Sunday, October 9, 2016

Life and Passion of Jesus Christ

La vie et la passion de Jesus Christ; silent drama short, France, 1903; D: Lucien Nongouet, Ferdinand Zecca, S: Madame Moreau, Monsieur Moreau

A chronology of the life of Jesus Christ, according to the Bible. His birth is announced by an angel to Mary, who flees with Joseph to escape the murder from Herod. As a grown up, Jesus returns to Nazareth and starts preaching his teachings about love and God. He performs miracles, such as walking on water, healing the sick and reviving Lazarus from the dead. He is arrested by the Roman guards and sentenced to death on the cross. However, he is resurrected and appears before his followers.

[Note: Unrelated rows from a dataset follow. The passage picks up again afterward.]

Relaxed structures from a DFT study of gaseous SeO2Br; name: bromodioxoselenium

They can include metastable forms and fragments. An ion may have rearranged or come apart. Learned potentials proposed many of the starting structures.

The neutral form of SeO2Br (1 Br, 2 O and 1 Se atoms, doublet), relaxed in ωB97X-D3(BJ):
4
pbc="F F F"
Se -0.104 -0.438 0.198
O -1.161 -0.577 -1.003
O -0.539 0.406 1.492
Br 1.804 0.609 -0.687

The cation of SeO2Br (1 Br, 2 O and 1 Se atoms, charge +1, singlet), relaxed in ωB97X-D3(BJ):
4
pbc="F F F"
Se -0.866 -0.776 0.377
O -0.873 -0.712 -1.185
O 0.339 0.253 0.967
Br 1.4 1.235 -0.159

The anion of SeO2Br (1 Br, 2 O and 1 Se atoms, charge -1, singlet), relaxed in ωB97X-D3(BJ):
4
pbc="F F F"
Se -0.298 0.282 -0.494
O -0.174 -1.238 -1.035
O -1.438 0.387 0.649
Br 1.91 0.569 0.88

Relaxed structures: Co3Ni2

In Co3Ni2, every Ni atom was replaced by Pd or Pt. Each began in the structure of Co3Ni2, and the atoms and the lattice relaxed within its symmetry.

Co3Pt2 (P-3m1), held on the lattice of Co3Ni2, spin-polarized, relaxed in PBEsol (VASP) (doubtful):
{"group": "P-3m1", "cell": {"a": 2.453, "c": 19.898}, "sites": [["Co", "2d", "1/3", "2/3", 0.2774], ["Co", "2d", "1/3", "2/3", 0.4555], ["Co", "2d", "1/3", "2/3", 0.6339], ["Pt", "2d", "1/3", "2/3", 0.0585], ["Pt", "2d", "1/3", "2/3", 0.8243]]}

One of the first film adaptations of the life of Jesus Christ, "Life and Passion of the Christ" is an early example of cinema and should, congruently, be treated as such: it demonstrated rudimentary filmmaking, in a time when people where still unsure how to approach a film, when no rules were yet written - events are shot in one long, static take in wide angle, with no inter-titles for text-dialogue, and almost no inter-cutting to elaborate a sequence or to allow for close ups, ultimately making several episodes from Christ's life mundane and dry. Still, it has some enthusiastic charm, and some moments involving miracles are aesthetically pleasant or stylistically interesting (such as Jesus's configuration on the hill, achieved through a strong white illumination of his robe, or his ascension in front of his followers, with a stylistic "cloud circle" and yellow "rays" around him), which somewhat helps alleviate the dated feel of the film in the second, better half. As with most films from that time, there are no opening nor closing credits, whereas it was one of the groundbreaking films from that era thanks to its running time of 44 minutes, showing how the audience doesn't have only patience for short films.